The grass is greener on the other side. Have you heard that saying? Definitely heard it many, many, many a time. We don't know if you've heard it, but that's what we're going to be talking about in this week's episode of Get Real With the English Sisters the grass is green, yeah. Why is it? Yeah, why is it that when we look over that fence and we always think that whatever the other person has seems to be better than what we have? That's what it actually means. Yeah, it doesn't take for those who may not have heard of it. It means that whatever's on the other side, whatever someone else has, is better than what you've got, yeah, or not only what someone else has, all the things in general, all the opportunities.

Speaker 1:

You might be teaching in England. You're saying, oh well, I could have had that teaching job in Spain, for example. That's a good point. You're never quite satisfied with what you have because something else, or perhaps someone else, seems to be better for you. It seems to be shinier, yes, and what we're going to get at today, I think, is that that grass is greener on the other side. It could be an illusion, an illusion, or it could be fake grass, like that fake plastic grass, you might have the real grass, so it might just be an illusion. On all fronts, this grass is greener. Yeah, I think the same public came because if people wanted to have green grass, didn't they? They wanted to have the perfect lawn, yes, but how did they get that perfect lawn? I wonder? Yes, how did they get that perfect lawn? I wonder? Yes, because they watered it. They watered it and they tended to and they took care of it and they put a lot of hard work into it. Most likely, unless they're like these really, really rich people that have, like masses of gardeners or whatever. But then again, something happened behind the scenes that you're not aware of how the business was built, perhaps, perhaps it took years of sacrifice, or sometimes even inherited money has its pain behind it A lot. So, yes, so how do we really know? Is that grass really greener, you know, or is it?

Speaker 1:

I think most of the time it's an illusion, because I think if we take the time to water our own grass, exactly, it would be just as green and luscious and grow just as well. Exactly what we're trying to do, by thinking that somewhere else, someone else, is better, is we're falling into a bit of a trap really, and it's a dangerous trap to be because it's always going to make us feel unsatisfied. The feeling of not having enough or not being enough can be very devastating. Yeah, and I think also, maybe, if not like the feeling of, say, looking over, if you've got like friends that say really what you consider to be really lovely relationships, yeah, and then you might look at your own relationship and wish I wish my partner would do that, yes, I wish they would be like that. Yeah, why aren't they like that? Why don't they do that? Why aren't they so sweet and loving? Yeah, you're always wanting something else. Instead of watering the actual relationship that you do have and cultivating and communicating with that person, expressing your, you're comparing them to someone else. That's a very difficult comparison and you're never satisfied with what you have Exactly. You never actually want what you have, which apparently is a secret to happiness to want what you already have.

Speaker 1:

And how many people like this you know it's a very large population live like this with the grass is greener kind of syndrome. We want to call it a syndrome? I would think it definitely is. I think you have to be aware of it because it is like a syndrome. It can come up, it can pop up into your life and it can just sort of radiate in all kind of different aspects from work, from work, from how much someone else earns to how much you're earning, to how, to what you look like compared to someone else Exactly. Why can't I be like that Blah blah.

INSTRUCTIONS TO FOLLOW =>
Decide whether each statement below agrees with the text about the saying "The grass is greener on the other side". Reply yes or no for each, and quote the words of the text that decide it.
1. The saying is new to the people talking in the episode.
2. Inherited money can have pain behind it.
3. Wanting what you already have is apparently a secret to happiness.

EXTRACTED RECORDS =>
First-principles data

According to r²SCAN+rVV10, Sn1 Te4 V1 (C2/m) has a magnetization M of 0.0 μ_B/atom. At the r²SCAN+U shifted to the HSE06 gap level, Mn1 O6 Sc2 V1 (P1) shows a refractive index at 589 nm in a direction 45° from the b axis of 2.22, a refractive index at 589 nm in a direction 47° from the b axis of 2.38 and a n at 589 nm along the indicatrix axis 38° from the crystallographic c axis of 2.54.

* * *

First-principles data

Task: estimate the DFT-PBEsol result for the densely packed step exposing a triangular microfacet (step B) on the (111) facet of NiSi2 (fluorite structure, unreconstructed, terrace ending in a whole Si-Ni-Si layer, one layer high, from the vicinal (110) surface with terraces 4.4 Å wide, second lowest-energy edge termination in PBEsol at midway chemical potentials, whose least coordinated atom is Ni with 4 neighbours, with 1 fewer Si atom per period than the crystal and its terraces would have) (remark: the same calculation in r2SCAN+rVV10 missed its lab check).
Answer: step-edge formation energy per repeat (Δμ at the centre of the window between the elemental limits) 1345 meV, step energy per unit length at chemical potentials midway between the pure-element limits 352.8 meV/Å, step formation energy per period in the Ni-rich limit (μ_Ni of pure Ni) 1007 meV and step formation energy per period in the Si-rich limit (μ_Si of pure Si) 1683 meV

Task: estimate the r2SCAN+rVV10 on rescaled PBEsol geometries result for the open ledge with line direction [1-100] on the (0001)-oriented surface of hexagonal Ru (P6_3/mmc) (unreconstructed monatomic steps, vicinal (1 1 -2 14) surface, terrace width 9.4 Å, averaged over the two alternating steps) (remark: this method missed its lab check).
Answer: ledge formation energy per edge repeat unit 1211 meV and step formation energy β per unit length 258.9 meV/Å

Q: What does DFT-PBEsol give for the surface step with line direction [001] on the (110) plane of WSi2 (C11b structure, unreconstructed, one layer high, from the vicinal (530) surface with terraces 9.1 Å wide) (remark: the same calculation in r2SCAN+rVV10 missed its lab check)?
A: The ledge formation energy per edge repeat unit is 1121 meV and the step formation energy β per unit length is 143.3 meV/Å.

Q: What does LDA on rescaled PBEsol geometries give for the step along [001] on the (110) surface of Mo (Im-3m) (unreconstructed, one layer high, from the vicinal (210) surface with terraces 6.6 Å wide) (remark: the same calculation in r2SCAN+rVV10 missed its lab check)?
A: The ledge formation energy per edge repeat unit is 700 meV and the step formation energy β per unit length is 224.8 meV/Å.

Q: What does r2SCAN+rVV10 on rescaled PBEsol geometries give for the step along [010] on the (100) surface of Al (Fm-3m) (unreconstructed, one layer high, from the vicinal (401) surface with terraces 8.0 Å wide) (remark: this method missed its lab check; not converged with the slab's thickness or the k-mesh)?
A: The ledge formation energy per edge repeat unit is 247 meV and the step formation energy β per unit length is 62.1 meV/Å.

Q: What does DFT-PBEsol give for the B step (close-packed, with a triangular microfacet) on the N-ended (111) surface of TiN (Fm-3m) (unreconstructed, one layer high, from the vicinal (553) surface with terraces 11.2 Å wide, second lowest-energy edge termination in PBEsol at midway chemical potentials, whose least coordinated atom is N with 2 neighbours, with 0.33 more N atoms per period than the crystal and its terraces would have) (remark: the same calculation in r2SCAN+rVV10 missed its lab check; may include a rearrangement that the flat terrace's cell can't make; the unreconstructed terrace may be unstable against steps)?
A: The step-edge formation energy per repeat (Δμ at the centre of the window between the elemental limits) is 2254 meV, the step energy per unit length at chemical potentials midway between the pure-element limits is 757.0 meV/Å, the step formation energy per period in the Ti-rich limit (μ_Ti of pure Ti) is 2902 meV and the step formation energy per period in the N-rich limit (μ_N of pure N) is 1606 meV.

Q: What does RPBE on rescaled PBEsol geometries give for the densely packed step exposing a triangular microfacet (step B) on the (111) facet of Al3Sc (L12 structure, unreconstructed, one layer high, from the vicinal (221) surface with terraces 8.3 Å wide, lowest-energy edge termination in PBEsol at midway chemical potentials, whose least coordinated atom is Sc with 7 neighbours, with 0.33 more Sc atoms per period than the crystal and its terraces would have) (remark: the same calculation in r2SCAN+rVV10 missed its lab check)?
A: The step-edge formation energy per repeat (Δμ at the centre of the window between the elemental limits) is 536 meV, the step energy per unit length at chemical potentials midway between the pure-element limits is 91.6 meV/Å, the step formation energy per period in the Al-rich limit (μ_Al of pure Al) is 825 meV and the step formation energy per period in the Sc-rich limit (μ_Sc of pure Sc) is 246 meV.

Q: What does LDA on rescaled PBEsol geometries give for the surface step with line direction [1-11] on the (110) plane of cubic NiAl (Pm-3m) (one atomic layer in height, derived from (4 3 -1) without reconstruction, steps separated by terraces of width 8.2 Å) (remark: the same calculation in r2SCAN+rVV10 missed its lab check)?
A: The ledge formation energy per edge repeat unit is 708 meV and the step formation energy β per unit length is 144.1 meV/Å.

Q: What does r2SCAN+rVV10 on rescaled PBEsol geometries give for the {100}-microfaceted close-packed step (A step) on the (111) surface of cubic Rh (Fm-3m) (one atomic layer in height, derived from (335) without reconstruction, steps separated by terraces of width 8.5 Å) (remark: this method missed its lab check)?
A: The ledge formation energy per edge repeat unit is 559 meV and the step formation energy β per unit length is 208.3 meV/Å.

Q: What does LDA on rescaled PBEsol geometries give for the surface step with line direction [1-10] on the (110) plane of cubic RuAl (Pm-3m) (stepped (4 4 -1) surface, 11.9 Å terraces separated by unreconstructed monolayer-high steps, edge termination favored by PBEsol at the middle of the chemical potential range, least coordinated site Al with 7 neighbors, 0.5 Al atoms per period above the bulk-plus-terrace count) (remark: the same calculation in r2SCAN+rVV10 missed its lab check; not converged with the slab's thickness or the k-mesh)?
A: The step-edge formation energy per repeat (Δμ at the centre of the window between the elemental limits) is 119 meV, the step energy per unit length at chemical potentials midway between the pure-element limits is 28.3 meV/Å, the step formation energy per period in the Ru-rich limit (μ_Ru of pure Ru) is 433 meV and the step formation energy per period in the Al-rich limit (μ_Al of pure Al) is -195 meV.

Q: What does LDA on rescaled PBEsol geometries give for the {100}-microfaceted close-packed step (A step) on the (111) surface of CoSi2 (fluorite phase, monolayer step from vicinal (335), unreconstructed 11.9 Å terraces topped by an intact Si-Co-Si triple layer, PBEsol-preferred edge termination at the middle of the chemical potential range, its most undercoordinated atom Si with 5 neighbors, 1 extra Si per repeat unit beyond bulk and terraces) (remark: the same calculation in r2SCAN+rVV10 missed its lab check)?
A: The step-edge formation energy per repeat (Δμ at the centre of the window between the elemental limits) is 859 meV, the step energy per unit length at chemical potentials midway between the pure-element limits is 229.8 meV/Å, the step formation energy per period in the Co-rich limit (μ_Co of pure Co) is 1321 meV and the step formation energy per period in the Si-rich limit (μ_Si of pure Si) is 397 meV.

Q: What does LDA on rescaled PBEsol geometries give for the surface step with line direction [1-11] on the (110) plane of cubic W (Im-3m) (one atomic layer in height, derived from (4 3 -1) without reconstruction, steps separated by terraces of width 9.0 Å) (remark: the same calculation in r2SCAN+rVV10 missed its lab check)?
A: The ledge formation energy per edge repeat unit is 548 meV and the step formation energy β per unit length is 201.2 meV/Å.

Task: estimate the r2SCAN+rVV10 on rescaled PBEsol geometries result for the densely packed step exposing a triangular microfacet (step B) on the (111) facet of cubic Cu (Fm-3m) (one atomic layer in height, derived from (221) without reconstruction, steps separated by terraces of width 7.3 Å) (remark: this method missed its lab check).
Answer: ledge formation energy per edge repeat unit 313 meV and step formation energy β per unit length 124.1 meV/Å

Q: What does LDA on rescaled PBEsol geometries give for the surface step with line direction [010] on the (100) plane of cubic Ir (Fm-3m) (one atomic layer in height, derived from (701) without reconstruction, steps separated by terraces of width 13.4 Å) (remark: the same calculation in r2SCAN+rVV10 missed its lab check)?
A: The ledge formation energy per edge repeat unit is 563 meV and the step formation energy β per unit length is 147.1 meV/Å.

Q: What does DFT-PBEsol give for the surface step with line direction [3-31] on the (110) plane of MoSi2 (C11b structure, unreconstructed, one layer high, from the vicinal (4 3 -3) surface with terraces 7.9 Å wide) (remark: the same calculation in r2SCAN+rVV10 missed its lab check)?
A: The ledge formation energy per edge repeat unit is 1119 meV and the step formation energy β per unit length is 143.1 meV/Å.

PROBLEM SOLUTION =>
1. No: "Definitely heard it many, many, many a time."
2. Yes: "sometimes even inherited money has its pain behind it"
3. Yes: "which apparently is a secret to happiness to want what you already have"